This interesting article from Huffington Post suggests that the movie Fight Club was “prescient” by showing just how cynical our society has become. It’s great to see this movie (one of my favorites of all time) to receive credit for capturing the spirit of Generation X (born 1961-1981).
And watching Fight Club, ten years later, with all that we have available to us, it seems even more prescient. For better and often for worse, we’ve become even more disconnected from ourselves. And even more narcissistic. People text, they twitter, they communicate online instead of talk on the phone or in person.
Fight Club is one of my favorite movies of all time and I think many Gen X’ers (males especially) feel the same way. It captures both the survivalism and nihilism that were the bread and butter of those times. One particularly strong theme is how the young men in the movie are so emasculated that the only way they can feel alive is to beat each other senseless.
The author of the book that the movie was based upon, Chuck Palanhiuk, is the proto-typical Gen X’er himself (he is a Portland native). Check out his wikipedia entry.
He worked as a tech writer (for an old-guard technology company in Portland) for many years, and I think many of the scenes in Fight Club are drawn from that experience. He is a pretty twisted guy, and he definitely goes for shock value. Note this part of the Wikipedia entry:
While on his 2003 tour to promote his novel Diary, Palahniuk read to his audiences a short story titled “Guts”, a tale of accidents involving masturbation, which appears in his book Haunted. It was reported that to that point, 40 people had fainted while listening to the readings. Playboy magazine would later publish the story in their March 2004 issue; Palahniuk offered to let them publish another story along with it, but the publishers found the second work too disturbing. On his tour to promote Stranger Than Fiction: True Stories in the summer of 2004, he read the story to audiences again, bringing the total number of fainters up to 53, and later up to 60, while on tour to promote the softcover edition of Diary. In the fall of that year, he began promoting “Haunted”, and continued to read “Guts”. At his October 4, 2004 reading in Boulder, Colorado, Palahniuk noted that, after that day, his number of fainters was up to 68. The last fainting occurred on May 28, 2007, in Victoria, British Columbia, Canada, where 5 people fainted, one of which occurred when a man was trying to leave the auditorium, which resulted in him falling and hitting his head on the door. Palahniuk is apparently not bothered by these incidents, which have not stopped fans from reading “Guts” or his other works. Audio recordings of his readings of the story have since circulated on the Internet. In the afterword of the latest edition of “Haunted”, Palahniuk reports that “Guts” is now responsible for 73 faintings.
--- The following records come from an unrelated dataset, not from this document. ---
DFT results

* amorphous InGaZnO4 of low density (5.53 g/cm³), Zn atom (bonded to 5 O; 3.93 Å from the defect) at interstitial H (charge +1; as a hydroxyl; nearest metals Zn at 2.3 Å, Ga at 2.5 Å, In at 2.6 Å, Zn at 2.8 Å and In at 2.9 Å): HSE06 on r2SCAN geometries (remark: such values missed their lab check; a learned potential made the glass) C_Q(⁶⁷Zn) 21.6 MHz
* monoclinic HfO2 (space group P21/c), Au on Hf's site, net spin 1 μB at charge 0 and 0 μB at charge -1: r2SCAN (remark: one charge is never the lowest (negative U); the host also self-traps holes; from an extrapolated curve; such barriers missed their lab check, and real ones can be far lower) E_b,p (classical, CC diagram, q = -1 before capture) 0.07 eV, activation barrier for capture of a hole at charge -1, Marcus model 0.10 eV
* β-N₄Si₃, oxygen–vacancy pair moving on the nitrogen sublattice, path: the lowest for long-range travel along one line, charge +2: r2SCAN (remark: a rival form or path lies close; the pair may not be bound; not checked against measurements) E_m(ΔV/V_0 = +1.5%, hydrostatic strain) 4.751 eV, activation energy for migration under -2% biaxial strain in the (001) plane 4.639 eV, activation energy for migration under +2% biaxial strain in the (001) plane 4.977 eV, diffusion barrier for the most favourable orientation under uniaxial [100] loading, strain +1% 4.878 eV
* hexafluorobutadiene adsorbed on amorphous SiO2 with 4.1 OH per nm², molecularly adsorbed at 0.69 per nm²: RPBE-D3//r2SCAN+rVV10 (remark: the same calculation in r2SCAN+rVV10 missed its lab check; one small patch, and a learned potential made the glass; the surface is metastable, as it has a lower form) E_ad (negative values indicate attraction to the surface) -0.52 eV
* an N vacancy near the interface of SiO2 on Si3N4, 1.8 Å into the amorphous Si3N4 from interface 1, at a site bonded to 3 Si, Fermi level at the VBM of amorphous Si3N4, against N2 molecules: HSE06 (remark: one site in one model; not checked against measurements) defect formation energy E_f for q = -1 6.70 eV
* elementary step Ti(N(CH₃)₂)(NH₂)* → Ti(NH₂)* + N(CH₃)₂* over N–Ti-terminated TiN(100): harmonic transition-state theory on r2SCAN+rVV10//rev-vdW-DF2 (remark: the same calculation in rev-vdW-DF2 missed its lab check on barriers) decadic logarithm of the forward rate coefficient in s⁻¹ at 200 °C -9.8, decadic logarithm of the forward rate coefficient in s⁻¹ at 300 °C -5.9, decadic logarithm of the forward rate coefficient in s⁻¹ at 400 °C -3.1, log10(k_rev/s⁻¹) at 300 °C, per site at unit coverages 7.8
* gaseous tris(dimethylamino)(methyl)silane (SiMe(NMe2)3), Si atom (bonded to 3 N and C), gas phase, single molecule: PBEsol ΔSCF on r2SCAN+rVV10 geometries Si 2p3/2 binding energy (referenced to the vacuum level, calibrated to one measured line) 105.98 eV, ΔBE(Si 2p3/2) vs. gas-phase SiH₄ (reference Si bonded to 4 H) -1.12 eV
* clean NiSi(010) slab (Miller indices referred to the Pnma cell with b shortest), F atom (in BF2; bonded to B; one of 2 alike) of reacted BF3 (split into BF2 (on Si) and F (on Si)), surface coverage 0.89 nm⁻²: RPBE ΔSCF on r2SCAN+rVV10 geometries (remark: not checked against measurements; the thin slab distorts; the surface is metastable, as it has a lower form; other products may be lower) F 1s CLS vs. B-bonded F in gas-phase BF₃ (WF of the adsorbate-free surface added) -3.77 eV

Simulation summary

1. Sc2O2Te [P-3m1, No. 164]: hybrid DFT (HSE06) (remark: doubtful: it includes the strain energy of another functional's geometry) E_form -2.88 eV per atom
2. TaW2CN2 [Amm2, No. 38]: PET-OMAD-S (machine-learned potential) E_form -0.52 eV per atom
3. PtGeTe [Pmn21, No. 31]: r²SCAN+SOC E_form -0.44 eV per atom
4. V4C2SSe [P-6m2, No. 187]: DFT (PBEsol) E_form -0.76 eV per atom
5. Sc-Hf-Ti-In compound Sc4HfTiIn6 [I4/mmm, No. 139]: WC (remark: doubtful: it includes the strain energy of another functional's geometry) E_form -0.38 eV per atom
6. alpha-germanium telluride: r²SCAN+rVV10 E_form -0.04 eV per atom [lab value: formation enthalpy -7.8 kcal/mol (298 K)]
7. Ti-Rh compound Ti2Rh [I4/mmm, No. 139]: DFT-LDA E_form -0.65 eV per atom
8. nickel tungsten selenide NiWSe4 [P2/c, No. 13]: DFT-LDA (remark: doubtful: it includes the strain energy of another functional's geometry) E_form -0.23 eV per atom
9. ZrHfSe4 [C2/m]: DFT (r2SCAN) (remark: doubtful: it includes the strain energy of another functional's geometry) E_form -1.56 eV per atom
10. BaSrLa2Au4Sn4 [C2/m, No. 12]: optB86b-vdW (remark: doubtful: it includes the strain energy of another functional's geometry) E_form -0.81 eV per atom
11. Ba-Li-Sn compound BaLiSn [P63/mmc, No. 194]: vdW-DF-C09 E_form -0.57 eV per atom
12. Ca2AsP3N8 [P1, No. 1]: DFT (r2SCAN) E_form -0.75 eV per atom
13. V-Ir-Al-In compound V4Ir6AlIn [I4/mmm, No. 139]: hybrid DFT (HSE06) E_form -0.58 eV per atom
14. SnPt3S4Se2Te2 [P1]: rVV10 E_form -0.38 eV per atom
15. Sc-Zr-Ag compound Sc2Zr2Ag [I4/mmm, No. 139]: DFT (r2SCAN) E_form -0.10 eV per atom
16. Al-Sc-Ru compound AlSc3Ru2 [P4/mmm, No. 123]: AM05 E_form -0.53 eV per atom
17. Mg-Ni-In compound Mg2Ni3In [R-3m, No. 166]: mBEEF (remark: doubtful: it includes the strain energy of another functional's geometry) E_form -0.20 eV per atom
18. Mg-In compound MgIn2 [P-62m, No. 189]: OFR2 (remark: doubtful: it includes the strain energy of another functional's geometry) E_form -0.03 eV per atom
19. hafnium cobalt phosphide Hf2CoP [Amm2, No. 38]: DFT (PBEsol) E_form -0.97 eV per atom
20. scandium hafnium phosphide ScHfP2 [I41/amd, No. 141]: r²SCAN+SOC E_form -1.58 eV per atom
21. Ca-Au-Zn compound Ca2AuZn6 [P-3m1, No. 164]: hybrid DFT (HSE06) E_form -0.29 eV per atom
22. Mg-Ir-Zn-Ga compound MgIr2ZnGa2 [P-3m1, No. 164]: BEEF-vdW E_form -0.33 eV per atom
23. barium nickel zinc fluoride BaNiZnF6 [P312, No. 149]: DFT (r2SCAN) E_form -3.01 eV per atom
24. Ir-Ru compound IrRu [Pm-3m, No. 221]: vdW-DF2 (remark: doubtful) E_form 0.49 eV per atom
25. Ni-Nb-Al compound NiNbAl2 [P4/mmm, No. 123]: DFT (r2SCAN) E_form -0.45 eV per atom
26. WMo2S2Se4 [Cm, No. 8]: rVV10 E_form -0.68 eV per atom
27. titanium indium nitride Ti6In2N [P4/mmm, No. 123]: DFT (PBEsol) E_form -0.62 eV per atom
28. calcium hafnium lead oxide Ca3Hf2PbO9 [P-3m1, No. 164]: DFT (r2SCAN) E_form -2.88 eV per atom
29. strontium titanium carbide SrTi2C2 [I4/mmm, No. 139]: MACE-MPA-0 (machine-learned potential) E_form -0.19 eV per atom
30. Zn3Ga3SbAs2S3 [Cm]: DFT (PBEsol) E_form -0.47 eV per atom
31. Na2SnGeCl6 [R3, No. 146]: vdW-DF E_form -1.59 eV per atom
32. barium oxide BaO3 [Aea2, No. 41]: SevenNet-0+D3(BJ) (machine-learned potential) E_form -1.48 eV per atom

David Fincer did an amazing job directing the adaptation of Fight Club. If you read the book you would swear there is no way they could make a movie out of it. But I wonder if Fincer can capture the Millennial (born 1982-2004) theme with The Social Network. The author of this article seems to think that the Millennials are the ones living out the Fight Club nihilism, when it is in fact the X’ers heading into middle age.